### [Work instructions]
Where the records below reach the line containing "YGaSnSi (space group", start transcribing, and end with the line containing "In6Te2Se3S (space group", exactly and with nothing else added.

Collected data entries
----------
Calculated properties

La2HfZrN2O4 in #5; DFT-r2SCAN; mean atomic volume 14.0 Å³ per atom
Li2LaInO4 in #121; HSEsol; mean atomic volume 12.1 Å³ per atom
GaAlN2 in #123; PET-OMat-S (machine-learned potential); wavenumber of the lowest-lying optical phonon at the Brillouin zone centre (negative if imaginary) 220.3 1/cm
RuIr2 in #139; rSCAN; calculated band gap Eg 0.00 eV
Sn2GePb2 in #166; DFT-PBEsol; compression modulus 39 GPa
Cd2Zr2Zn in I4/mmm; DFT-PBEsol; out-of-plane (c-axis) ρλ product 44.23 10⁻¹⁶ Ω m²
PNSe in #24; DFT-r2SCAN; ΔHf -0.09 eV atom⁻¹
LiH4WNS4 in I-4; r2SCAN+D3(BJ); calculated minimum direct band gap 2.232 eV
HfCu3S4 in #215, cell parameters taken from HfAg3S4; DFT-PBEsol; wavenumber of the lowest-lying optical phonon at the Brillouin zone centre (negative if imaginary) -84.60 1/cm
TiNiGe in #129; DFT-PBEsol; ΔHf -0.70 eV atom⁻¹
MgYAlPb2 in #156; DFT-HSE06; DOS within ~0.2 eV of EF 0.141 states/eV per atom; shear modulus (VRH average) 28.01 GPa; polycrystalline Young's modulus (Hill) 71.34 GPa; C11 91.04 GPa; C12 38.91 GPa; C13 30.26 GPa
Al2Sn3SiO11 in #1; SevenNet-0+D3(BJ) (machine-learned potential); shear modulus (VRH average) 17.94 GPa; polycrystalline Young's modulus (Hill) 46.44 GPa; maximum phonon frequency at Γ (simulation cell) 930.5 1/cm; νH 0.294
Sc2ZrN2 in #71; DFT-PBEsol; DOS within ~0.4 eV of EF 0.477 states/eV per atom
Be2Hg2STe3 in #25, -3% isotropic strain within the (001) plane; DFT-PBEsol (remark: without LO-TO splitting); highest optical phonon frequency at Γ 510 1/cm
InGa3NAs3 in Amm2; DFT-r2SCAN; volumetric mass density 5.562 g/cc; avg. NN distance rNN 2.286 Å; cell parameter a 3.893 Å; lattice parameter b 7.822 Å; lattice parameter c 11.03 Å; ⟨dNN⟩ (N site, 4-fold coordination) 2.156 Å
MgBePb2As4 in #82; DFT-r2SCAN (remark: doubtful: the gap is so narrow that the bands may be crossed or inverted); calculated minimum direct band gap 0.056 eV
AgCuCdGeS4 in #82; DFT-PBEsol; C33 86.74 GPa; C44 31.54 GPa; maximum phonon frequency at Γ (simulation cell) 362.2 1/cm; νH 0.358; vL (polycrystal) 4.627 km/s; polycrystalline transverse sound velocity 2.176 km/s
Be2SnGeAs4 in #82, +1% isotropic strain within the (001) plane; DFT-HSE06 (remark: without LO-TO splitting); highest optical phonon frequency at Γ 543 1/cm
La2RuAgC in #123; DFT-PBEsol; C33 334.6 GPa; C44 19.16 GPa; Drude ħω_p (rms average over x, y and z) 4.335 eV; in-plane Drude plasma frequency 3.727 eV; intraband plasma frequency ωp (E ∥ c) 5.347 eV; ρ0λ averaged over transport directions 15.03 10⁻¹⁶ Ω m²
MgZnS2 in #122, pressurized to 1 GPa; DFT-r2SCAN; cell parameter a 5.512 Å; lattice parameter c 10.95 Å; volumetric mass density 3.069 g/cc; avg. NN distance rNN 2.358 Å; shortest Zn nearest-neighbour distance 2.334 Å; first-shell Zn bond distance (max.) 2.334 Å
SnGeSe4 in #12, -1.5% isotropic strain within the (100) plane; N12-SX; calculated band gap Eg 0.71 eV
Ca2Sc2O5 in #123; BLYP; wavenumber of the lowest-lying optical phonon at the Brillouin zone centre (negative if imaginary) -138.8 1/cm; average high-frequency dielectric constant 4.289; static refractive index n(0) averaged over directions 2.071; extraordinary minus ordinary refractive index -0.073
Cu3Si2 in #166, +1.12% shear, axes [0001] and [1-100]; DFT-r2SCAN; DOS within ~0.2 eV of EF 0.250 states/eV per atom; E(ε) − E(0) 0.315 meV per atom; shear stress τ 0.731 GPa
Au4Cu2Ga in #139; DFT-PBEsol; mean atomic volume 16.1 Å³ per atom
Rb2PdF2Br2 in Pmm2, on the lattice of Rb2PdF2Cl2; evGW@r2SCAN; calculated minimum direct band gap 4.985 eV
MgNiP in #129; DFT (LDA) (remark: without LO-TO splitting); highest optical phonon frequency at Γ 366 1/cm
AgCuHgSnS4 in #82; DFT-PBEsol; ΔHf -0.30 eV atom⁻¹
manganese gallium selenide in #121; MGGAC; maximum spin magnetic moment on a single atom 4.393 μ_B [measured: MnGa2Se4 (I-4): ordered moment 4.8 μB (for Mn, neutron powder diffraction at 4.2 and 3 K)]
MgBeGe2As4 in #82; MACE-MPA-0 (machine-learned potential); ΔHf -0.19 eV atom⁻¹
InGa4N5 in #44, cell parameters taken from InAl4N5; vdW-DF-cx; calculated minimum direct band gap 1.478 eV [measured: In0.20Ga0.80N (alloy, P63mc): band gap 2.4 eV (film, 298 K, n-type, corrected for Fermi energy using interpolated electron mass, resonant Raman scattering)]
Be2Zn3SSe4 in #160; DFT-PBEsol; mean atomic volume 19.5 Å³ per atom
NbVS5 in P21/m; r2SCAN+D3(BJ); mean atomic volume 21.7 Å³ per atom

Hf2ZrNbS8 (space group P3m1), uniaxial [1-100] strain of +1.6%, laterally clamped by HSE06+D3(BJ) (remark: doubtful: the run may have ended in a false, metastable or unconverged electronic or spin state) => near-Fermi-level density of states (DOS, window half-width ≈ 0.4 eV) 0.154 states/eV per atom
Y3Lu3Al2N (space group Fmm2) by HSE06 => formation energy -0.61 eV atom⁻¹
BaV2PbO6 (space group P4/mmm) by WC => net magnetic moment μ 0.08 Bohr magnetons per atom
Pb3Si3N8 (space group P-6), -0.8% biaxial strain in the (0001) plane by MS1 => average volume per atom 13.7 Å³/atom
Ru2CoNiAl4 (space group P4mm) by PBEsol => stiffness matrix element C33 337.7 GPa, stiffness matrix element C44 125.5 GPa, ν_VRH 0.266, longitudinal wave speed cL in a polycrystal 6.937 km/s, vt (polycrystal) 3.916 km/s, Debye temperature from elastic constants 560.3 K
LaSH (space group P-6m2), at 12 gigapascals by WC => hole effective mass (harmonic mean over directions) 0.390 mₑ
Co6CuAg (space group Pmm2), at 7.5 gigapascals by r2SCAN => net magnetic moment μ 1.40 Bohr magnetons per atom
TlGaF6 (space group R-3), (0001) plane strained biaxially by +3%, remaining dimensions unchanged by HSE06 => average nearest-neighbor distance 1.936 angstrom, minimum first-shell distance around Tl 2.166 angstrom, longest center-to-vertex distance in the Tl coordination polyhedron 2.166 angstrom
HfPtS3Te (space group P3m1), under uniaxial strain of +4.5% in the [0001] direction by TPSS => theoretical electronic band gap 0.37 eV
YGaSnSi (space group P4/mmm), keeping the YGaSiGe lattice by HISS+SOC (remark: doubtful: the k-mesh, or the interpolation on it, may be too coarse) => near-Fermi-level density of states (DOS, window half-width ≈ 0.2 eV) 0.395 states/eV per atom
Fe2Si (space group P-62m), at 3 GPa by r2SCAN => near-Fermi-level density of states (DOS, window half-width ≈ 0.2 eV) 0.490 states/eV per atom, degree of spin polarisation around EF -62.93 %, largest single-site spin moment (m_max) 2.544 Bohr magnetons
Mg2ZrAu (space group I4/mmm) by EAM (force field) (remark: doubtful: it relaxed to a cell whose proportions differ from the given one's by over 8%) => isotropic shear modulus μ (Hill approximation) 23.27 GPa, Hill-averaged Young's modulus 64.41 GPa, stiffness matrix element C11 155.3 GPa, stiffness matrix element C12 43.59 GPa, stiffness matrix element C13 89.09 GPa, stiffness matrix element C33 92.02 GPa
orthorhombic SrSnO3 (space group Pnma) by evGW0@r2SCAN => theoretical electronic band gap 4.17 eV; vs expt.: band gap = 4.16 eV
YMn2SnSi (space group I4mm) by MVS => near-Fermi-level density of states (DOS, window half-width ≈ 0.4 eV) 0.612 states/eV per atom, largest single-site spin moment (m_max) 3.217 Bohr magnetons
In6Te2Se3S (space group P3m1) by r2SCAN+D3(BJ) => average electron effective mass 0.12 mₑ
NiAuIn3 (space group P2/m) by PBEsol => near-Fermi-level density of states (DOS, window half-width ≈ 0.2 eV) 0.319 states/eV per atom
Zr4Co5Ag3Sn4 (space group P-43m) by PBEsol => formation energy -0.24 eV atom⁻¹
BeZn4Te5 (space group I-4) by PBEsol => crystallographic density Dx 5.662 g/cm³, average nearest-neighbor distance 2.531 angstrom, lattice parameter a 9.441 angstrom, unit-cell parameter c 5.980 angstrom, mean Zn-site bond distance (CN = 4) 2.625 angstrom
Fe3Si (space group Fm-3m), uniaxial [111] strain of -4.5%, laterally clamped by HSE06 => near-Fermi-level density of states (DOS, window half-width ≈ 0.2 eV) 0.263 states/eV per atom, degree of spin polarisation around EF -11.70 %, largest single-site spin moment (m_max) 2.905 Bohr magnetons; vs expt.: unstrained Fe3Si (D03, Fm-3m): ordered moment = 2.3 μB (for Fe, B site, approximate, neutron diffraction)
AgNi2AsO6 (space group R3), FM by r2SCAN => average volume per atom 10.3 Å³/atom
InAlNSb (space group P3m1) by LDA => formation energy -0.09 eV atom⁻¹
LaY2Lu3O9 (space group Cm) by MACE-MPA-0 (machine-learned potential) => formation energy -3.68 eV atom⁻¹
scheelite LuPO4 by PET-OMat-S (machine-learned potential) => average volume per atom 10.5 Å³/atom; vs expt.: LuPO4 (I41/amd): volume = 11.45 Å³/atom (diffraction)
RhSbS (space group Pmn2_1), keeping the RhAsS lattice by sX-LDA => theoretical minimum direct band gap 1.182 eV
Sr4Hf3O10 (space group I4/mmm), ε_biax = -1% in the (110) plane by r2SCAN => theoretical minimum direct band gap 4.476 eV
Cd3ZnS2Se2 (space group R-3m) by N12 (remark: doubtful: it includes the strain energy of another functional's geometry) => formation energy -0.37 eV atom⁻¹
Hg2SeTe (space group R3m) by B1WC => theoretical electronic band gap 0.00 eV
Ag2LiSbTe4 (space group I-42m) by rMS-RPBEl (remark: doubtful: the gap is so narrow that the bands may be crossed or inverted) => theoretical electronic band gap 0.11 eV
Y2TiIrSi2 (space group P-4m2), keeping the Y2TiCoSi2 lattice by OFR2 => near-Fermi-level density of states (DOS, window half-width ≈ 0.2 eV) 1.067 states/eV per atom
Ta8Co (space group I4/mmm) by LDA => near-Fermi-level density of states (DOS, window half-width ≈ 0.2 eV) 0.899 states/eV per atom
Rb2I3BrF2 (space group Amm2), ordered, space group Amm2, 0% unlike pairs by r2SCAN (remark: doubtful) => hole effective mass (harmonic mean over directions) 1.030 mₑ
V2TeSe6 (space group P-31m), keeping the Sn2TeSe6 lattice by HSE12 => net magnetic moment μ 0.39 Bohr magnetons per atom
----------
### [Exercise output]
YGaSnSi (space group P4/mmm), keeping the YGaSiGe lattice by HISS+SOC (remark: doubtful: the k-mesh, or the interpolation on it, may be too coarse) => near-Fermi-level density of states (DOS, window half-width ≈ 0.2 eV) 0.395 states/eV per atom
Fe2Si (space group P-62m), at 3 GPa by r2SCAN => near-Fermi-level density of states (DOS, window half-width ≈ 0.2 eV) 0.490 states/eV per atom, degree of spin polarisation around EF -62.93 %, largest single-site spin moment (m_max) 2.544 Bohr magnetons
Mg2ZrAu (space group I4/mmm) by EAM (force field) (remark: doubtful: it relaxed to a cell whose proportions differ from the given one's by over 8%) => isotropic shear modulus μ (Hill approximation) 23.27 GPa, Hill-averaged Young's modulus 64.41 GPa, stiffness matrix element C11 155.3 GPa, stiffness matrix element C12 43.59 GPa, stiffness matrix element C13 89.09 GPa, stiffness matrix element C33 92.02 GPa
orthorhombic SrSnO3 (space group Pnma) by evGW0@r2SCAN => theoretical electronic band gap 4.17 eV; vs expt.: band gap = 4.16 eV
YMn2SnSi (space group I4mm) by MVS => near-Fermi-level density of states (DOS, window half-width ≈ 0.4 eV) 0.612 states/eV per atom, largest single-site spin moment (m_max) 3.217 Bohr magnetons
In6Te2Se3S (space group P3m1) by r2SCAN+D3(BJ) => average electron effective mass 0.12 mₑ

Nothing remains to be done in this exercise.